Incentives
Governments globally continue to compete for HNWIs, offering diverse and attractive incentives, including tax exemptions on foreign income and golden visa schemes that provide residency or citizenship in exchange for investment.
However, the nature of these offerings is shifting. Several governments have reduced tax breaks due to fiscal pressures, while others are refocusing migration strategies to prioritise wealth generation and contributions to the local economy. In many cases, real estate investment requirements have been replaced with contributions to local funds or cultural initiatives.
While some may choose to fully relocate when incentives diminish, others are more likely to establish additional residences rather than sever ties with locations where they have built networks and influence.
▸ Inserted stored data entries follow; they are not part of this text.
Machine-learning estimates for possibly hypothetical materials

Crystal & Symmetry & Theory & Largest longitudinal piezoelectric charge coefficient [pC/N] \\
\hline
hexagonal Gd$_{3}$CuAlS$_{7}$ & P6$_{3}$ & ML-r2SCAN and HSE06 & 16.2 \\
orthorhombic Ca$_{4}$OF$_{6}$ & P2$_{1}$2$_{1}$2$_{1}$ & ML-r2SCAN & 1.5 \\
ScIn5Al6O18 & Cm & ML-r2SCAN & 2.9 \\
cubic CuBC$_{4}$Si$_{4}$ & P$\bar{4}$3m & ML-r2SCAN & 0.6 \\
monoclinic BaAgAsSnSe$_{4}$ & C2 & ML-r2SCAN+rVV10 and r2SCAN & 23.6 \\
LaMnIrO6 & P312 & ML-r2SCAN+U and HSE06 & 2.9 \\
Ca5OS4 & I4 & ML-r2SCAN+rVV10 and r2SCAN & 3.8 \\
SrGa2As2O7 & Pca21 & ML-r2SCAN & 2.9 \\
monoclinic Pb$_{2}$NbO$_{2}$(SeO$_{3}$)$_{2}$Br & P2$_{1}$ & ML-r2SCAN & 10.6 \\
tetragonal CdMoTeO$_{6}$ & P$\bar{4}$2$_{1}$m & ML-r2SCAN+rVV10 and r2SCAN & 11.3 \\
monoclinic Na$_{2}$CdSiTe$_{3}$Se & Cm & ML-r2SCAN+rVV10 and r2SCAN & 24.3 \\
orthorhombic Sr$_{2}$CaBi$_{2}$ & Cmc2$_{1}$ & ML-r2SCAN+rVV10 and r2SCAN & 21.4 \\
tetragonal GaScTeO$_{6}$ & P4$_{2}$nm & ML-r2SCAN & 0.8 \\
tetragonal PbSnO$_{4}$ & I$\bar{4}$m2 & ML-r2SCAN & 2.6 \\
monoclinic CaP$_{2}$N$_{4}$ & Cc & ML-r2SCAN & 21.0 \\
CdGaPTe & R3m & ML-r2SCAN+rVV10 and r2SCAN & 1.7 \\
Cu2O3 & Fdd2 & ML-r2SCAN & 2.8 \\
AlTlMoO6 & P42nm & ML-r2SCAN+U and HSE06 & 4.7 \\
KSmP2S6 & P21 & ML-r2SCAN & 5.4 \\
orthorhombic Cs$_{3}$P$_{4}$ & Fdd2 & ML-r2SCAN+rVV10 and r2SCAN & 3.8 \\
Ba2Th3O9 & P21 & ML-PBEsol+U & 6.2 \\
MnB2O4 & I-42d & ML-r2SCAN & 1.8 \\
AgGaAs4S8 & P-42m & ML-r2SCAN & 7.8 \\
trigonal CRbSiH & P3m1 & ML-r2SCAN & 1.7 \\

New York City, London, Paris, Hong Kong, Monaco and Singapore continue to attract significant interest. Yet other destinations are emerging as serious contenders. Italy, for instance, is gaining traction by combining lifestyle appeal with favourable tax structures. Individuals who have not been tax residents in Italy for nine of the past 10 years can opt for a flat annual tax of €200,000 on global income. This has fuelled demand in cities such as Milan, and in prime second-home destinations such as Costa Smeralda in Sardinia, where international buyers account for four out of five prime residential transactions.
The United Arab Emirates’ golden visa offers a 10-year residency in a low tax, expat-friendly environment in return for an investment of two million United Arab Emirates dirham (US$ 550,000). The location’s appeal is amplified for those bringing businesses with them, thanks to a diversifying economy and increasing flows of corporate and sovereign wealth investment.